**Task goal**
Each line below has to be output exactly, from first to last.
"""
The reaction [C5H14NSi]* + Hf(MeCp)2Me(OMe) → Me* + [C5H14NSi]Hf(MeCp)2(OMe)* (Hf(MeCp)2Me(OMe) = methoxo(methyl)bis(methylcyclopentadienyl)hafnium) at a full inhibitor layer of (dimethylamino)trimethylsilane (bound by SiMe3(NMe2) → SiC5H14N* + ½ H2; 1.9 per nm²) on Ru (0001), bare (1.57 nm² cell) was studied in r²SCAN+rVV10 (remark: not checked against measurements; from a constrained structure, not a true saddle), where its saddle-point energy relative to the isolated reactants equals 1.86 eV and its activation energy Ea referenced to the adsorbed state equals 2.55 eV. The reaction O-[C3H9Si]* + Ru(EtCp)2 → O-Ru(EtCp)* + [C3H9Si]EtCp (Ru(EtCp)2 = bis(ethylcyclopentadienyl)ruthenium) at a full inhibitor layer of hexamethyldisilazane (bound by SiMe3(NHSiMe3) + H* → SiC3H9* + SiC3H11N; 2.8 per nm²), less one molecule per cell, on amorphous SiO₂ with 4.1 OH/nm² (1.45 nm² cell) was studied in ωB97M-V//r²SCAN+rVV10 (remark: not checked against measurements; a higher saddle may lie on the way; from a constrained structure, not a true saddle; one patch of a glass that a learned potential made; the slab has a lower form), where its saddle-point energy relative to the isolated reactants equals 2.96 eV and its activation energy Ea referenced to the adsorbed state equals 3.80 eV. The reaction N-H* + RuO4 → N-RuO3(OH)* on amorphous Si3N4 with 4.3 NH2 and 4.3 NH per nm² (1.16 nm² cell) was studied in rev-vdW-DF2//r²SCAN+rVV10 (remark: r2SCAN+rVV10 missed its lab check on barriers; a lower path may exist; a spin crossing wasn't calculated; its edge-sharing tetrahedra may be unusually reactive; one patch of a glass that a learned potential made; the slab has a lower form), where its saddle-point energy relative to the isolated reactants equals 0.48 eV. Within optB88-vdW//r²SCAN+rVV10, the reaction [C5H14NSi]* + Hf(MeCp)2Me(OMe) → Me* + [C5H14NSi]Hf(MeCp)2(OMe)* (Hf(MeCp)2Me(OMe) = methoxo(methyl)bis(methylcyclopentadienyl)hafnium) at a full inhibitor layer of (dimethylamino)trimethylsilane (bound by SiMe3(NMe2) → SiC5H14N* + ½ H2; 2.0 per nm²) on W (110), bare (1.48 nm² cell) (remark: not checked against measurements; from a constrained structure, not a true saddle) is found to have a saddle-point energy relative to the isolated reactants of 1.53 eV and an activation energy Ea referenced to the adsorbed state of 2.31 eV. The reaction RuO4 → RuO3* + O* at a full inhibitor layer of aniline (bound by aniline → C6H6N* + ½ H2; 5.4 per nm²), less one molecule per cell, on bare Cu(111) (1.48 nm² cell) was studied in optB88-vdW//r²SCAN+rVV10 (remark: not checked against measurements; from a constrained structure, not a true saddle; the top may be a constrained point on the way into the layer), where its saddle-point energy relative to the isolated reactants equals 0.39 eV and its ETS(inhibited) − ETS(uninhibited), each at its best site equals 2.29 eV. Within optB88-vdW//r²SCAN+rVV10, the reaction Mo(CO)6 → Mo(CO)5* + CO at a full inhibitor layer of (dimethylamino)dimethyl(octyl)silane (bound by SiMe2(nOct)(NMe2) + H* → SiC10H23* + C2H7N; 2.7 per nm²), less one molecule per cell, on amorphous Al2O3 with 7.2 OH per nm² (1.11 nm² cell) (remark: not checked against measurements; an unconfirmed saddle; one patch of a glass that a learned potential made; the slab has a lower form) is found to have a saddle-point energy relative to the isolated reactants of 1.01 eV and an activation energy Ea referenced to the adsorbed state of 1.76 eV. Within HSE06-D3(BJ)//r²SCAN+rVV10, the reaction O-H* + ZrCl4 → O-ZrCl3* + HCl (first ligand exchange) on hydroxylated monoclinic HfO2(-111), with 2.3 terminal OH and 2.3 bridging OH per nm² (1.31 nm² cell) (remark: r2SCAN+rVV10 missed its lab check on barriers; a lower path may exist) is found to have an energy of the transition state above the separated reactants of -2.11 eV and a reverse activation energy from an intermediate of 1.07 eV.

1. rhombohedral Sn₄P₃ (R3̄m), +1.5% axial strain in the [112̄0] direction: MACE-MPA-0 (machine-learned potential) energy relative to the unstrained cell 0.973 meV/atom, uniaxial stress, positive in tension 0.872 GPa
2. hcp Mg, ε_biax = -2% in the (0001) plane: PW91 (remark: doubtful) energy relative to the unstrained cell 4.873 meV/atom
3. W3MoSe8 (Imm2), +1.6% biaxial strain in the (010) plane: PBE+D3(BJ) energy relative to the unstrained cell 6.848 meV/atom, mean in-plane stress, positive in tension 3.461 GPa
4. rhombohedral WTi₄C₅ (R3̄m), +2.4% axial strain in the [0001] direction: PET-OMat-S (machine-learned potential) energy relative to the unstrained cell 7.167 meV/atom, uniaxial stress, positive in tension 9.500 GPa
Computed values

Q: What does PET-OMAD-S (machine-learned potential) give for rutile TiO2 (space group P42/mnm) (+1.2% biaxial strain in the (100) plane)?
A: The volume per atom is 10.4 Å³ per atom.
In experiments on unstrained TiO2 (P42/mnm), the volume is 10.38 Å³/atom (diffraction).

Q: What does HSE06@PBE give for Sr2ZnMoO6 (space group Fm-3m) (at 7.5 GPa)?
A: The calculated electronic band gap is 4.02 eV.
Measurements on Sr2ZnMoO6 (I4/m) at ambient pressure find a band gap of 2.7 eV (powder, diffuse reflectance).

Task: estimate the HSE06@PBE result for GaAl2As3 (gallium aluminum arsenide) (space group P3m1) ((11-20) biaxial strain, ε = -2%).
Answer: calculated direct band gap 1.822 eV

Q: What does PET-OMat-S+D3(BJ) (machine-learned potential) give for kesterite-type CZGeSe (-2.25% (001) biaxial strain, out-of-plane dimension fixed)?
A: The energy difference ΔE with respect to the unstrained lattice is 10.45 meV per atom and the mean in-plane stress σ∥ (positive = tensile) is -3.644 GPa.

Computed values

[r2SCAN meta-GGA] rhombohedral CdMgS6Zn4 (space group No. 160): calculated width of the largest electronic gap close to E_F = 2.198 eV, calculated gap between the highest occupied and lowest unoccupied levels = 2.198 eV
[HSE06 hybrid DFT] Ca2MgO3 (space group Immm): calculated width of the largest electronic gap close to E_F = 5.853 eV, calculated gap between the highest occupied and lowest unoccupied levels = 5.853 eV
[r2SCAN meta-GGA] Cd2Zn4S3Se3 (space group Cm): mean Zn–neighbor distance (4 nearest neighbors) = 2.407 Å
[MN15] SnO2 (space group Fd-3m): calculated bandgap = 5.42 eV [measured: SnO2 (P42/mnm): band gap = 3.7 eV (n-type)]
"""
**Exercise solution**
The reaction [C5H14NSi]* + Hf(MeCp)2Me(OMe) → Me* + [C5H14NSi]Hf(MeCp)2(OMe)* (Hf(MeCp)2Me(OMe) = methoxo(methyl)bis(methylcyclopentadienyl)hafnium) at a full inhibitor layer of (dimethylamino)trimethylsilane (bound by SiMe3(NMe2) → SiC5H14N* + ½ H2; 1.9 per nm²) on Ru (0001), bare (1.57 nm² cell) was studied in r²SCAN+rVV10 (remark: not checked against measurements; from a constrained structure, not a true saddle), where its saddle-point energy relative to the isolated reactants equals 1.86 eV and its activation energy Ea referenced to the adsorbed state equals 2.55 eV. The reaction O-[C3H9Si]* + Ru(EtCp)2 → O-Ru(EtCp)* + [C3H9Si]EtCp (Ru(EtCp)2 = bis(ethylcyclopentadienyl)ruthenium) at a full inhibitor layer of hexamethyldisilazane (bound by SiMe3(NHSiMe3) + H* → SiC3H9* + SiC3H11N; 2.8 per nm²), less one molecule per cell, on amorphous SiO₂ with 4.1 OH/nm² (1.45 nm² cell) was studied in ωB97M-V//r²SCAN+rVV10 (remark: not checked against measurements; a higher saddle may lie on the way; from a constrained structure, not a true saddle; one patch of a glass that a learned potential made; the slab has a lower form), where its saddle-point energy relative to the isolated reactants equals 2.96 eV and its activation energy Ea referenced to the adsorbed state equals 3.80 eV. The reaction N-H* + RuO4 → N-RuO3(OH)* on amorphous Si3N4 with 4.3 NH2 and 4.3 NH per nm² (1.16 nm² cell) was studied in rev-vdW-DF2//r²SCAN+rVV10 (remark: r2SCAN+rVV10 missed its lab check on barriers; a lower path may exist; a spin crossing wasn't calculated; its edge-sharing tetrahedra may be unusually reactive; one patch of a glass that a learned potential made; the slab has a lower form), where its saddle-point energy relative to the isolated reactants equals 0.48 eV. Within optB88-vdW//r²SCAN+rVV10, the reaction [C5H14NSi]* + Hf(MeCp)2Me(OMe) → Me* + [C5H14NSi]Hf(MeCp)2(OMe)* (Hf(MeCp)2Me(OMe) = methoxo(methyl)bis(methylcyclopentadienyl)hafnium) at a full inhibitor layer of (dimethylamino)trimethylsilane (bound by SiMe3(NMe2) → SiC5H14N* + ½ H2; 2.0 per nm²) on W (110), bare (1.48 nm² cell) (remark: not checked against measurements; from a constrained structure, not a true saddle) is found to have a saddle-point energy relative to the isolated reactants of 1.53 eV and an activation energy Ea referenced to the adsorbed state of 2.31 eV. The reaction RuO4 → RuO3* + O* at a full inhibitor layer of aniline (bound by aniline → C6H6N* + ½ H2; 5.4 per nm²), less one molecule per cell, on bare Cu(111) (1.48 nm² cell) was studied in optB88-vdW//r²SCAN+rVV10 (remark: not checked against measurements; from a constrained structure, not a true saddle; the top may be a constrained point on the way into the layer), where its saddle-point energy relative to the isolated reactants equals 0.39 eV and its ETS(inhibited) − ETS(uninhibited), each at its best site equals 2.29 eV. Within optB88-vdW//r²SCAN+rVV10, the reaction Mo(CO)6 → Mo(CO)5* + CO at a full inhibitor layer of (dimethylamino)dimethyl(octyl)silane (bound by SiMe2(nOct)(NMe2) + H* → SiC10H23* + C2H7N; 2.7 per nm²), less one molecule per cell, on amorphous Al2O3 with 7.2 OH per nm² (1.11 nm² cell) (remark: not checked against measurements; an unconfirmed saddle; one patch of a glass that a learned potential made; the slab has a lower form) is found to have a saddle-point energy relative to the isolated reactants of 1.01 eV and an activation energy Ea referenced to the adsorbed state of 1.76 eV. Within HSE06-D3(BJ)//r²SCAN+rVV10, the reaction O-H* + ZrCl4 → O-ZrCl3* + HCl (first ligand exchange) on hydroxylated monoclinic HfO2(-111), with 2.3 terminal OH and 2.3 bridging OH per nm² (1.31 nm² cell) (remark: r2SCAN+rVV10 missed its lab check on barriers; a lower path may exist) is found to have an energy of the transition state above the separated reactants of -2.11 eV and a reverse activation energy from an intermediate of 1.07 eV.

1. rhombohedral Sn₄P₃ (R3̄m), +1.5% axial strain in the [112̄0] direction: MACE-MPA-0 (machine-learned potential) energy relative to the unstrained cell 0.973 meV/atom, uniaxial stress, positive in tension 0.872 GPa
2. hcp Mg, ε_biax = -2% in the (0001) plane: PW91 (remark: doubtful) energy relative to the unstrained cell 4.873 meV/atom
3. W3MoSe8 (Imm2), +1.6% biaxial strain in the (010) plane: PBE+D3(BJ) energy relative to the unstrained cell 6.848 meV/atom, mean in-plane stress, positive in tension 3.461 GPa
4. rhombohedral WTi₄C₅ (R3̄m), +2.4% axial strain in the [0001] direction: PET-OMat-S (machine-learned potential) energy relative to the unstrained cell 7.167 meV/atom, uniaxial stress, positive in tension 9.500 GPa
Computed values

Q: What does PET-OMAD-S (machine-learned potential) give for rutile TiO2 (space group P42/mnm) (+1.2% biaxial strain in the (100) plane)?
A: The volume per atom is 10.4 Å³ per atom.
In experiments on unstrained TiO2 (P42/mnm), the volume is 10.38 Å³/atom (diffraction).

Q: What does HSE06@PBE give for Sr2ZnMoO6 (space group Fm-3m) (at 7.5 GPa)?
A: The calculated electronic band gap is 4.02 eV.
Measurements on Sr2ZnMoO6 (I4/m) at ambient pressure find a band gap of 2.7 eV (powder, diffuse reflectance).

Task: estimate the HSE06@PBE result for GaAl2As3 (gallium aluminum arsenide) (space group P3m1) ((11-20) biaxial strain, ε = -2%).
Answer: calculated direct band gap 1.822 eV

Q: What does PET-OMat-S+D3(BJ) (machine-learned potential) give for kesterite-type CZGeSe (-2.25% (001) biaxial strain, out-of-plane dimension fixed)?
A: The energy difference ΔE with respect to the unstrained lattice is 10.45 meV per atom and the mean in-plane stress σ∥ (positive = tensile) is -3.644 GPa.

Computed values

[r2SCAN meta-GGA] rhombohedral CdMgS6Zn4 (space group No. 160): calculated width of the largest electronic gap close to E_F = 2.198 eV, calculated gap between the highest occupied and lowest unoccupied levels = 2.198 eV
[HSE06 hybrid DFT] Ca2MgO3 (space group Immm): calculated width of the largest electronic gap close to E_F = 5.853 eV, calculated gap between the highest occupied and lowest unoccupied levels = 5.853 eV
[r2SCAN meta-GGA] Cd2Zn4S3Se3 (space group Cm): mean Zn–neighbor distance (4 nearest neighbors) = 2.407 Å
[MN15] SnO2 (space group Fd-3m): calculated bandgap = 5.42 eV [measured: SnO2 (P42/mnm): band gap = 3.7 eV (n-type)]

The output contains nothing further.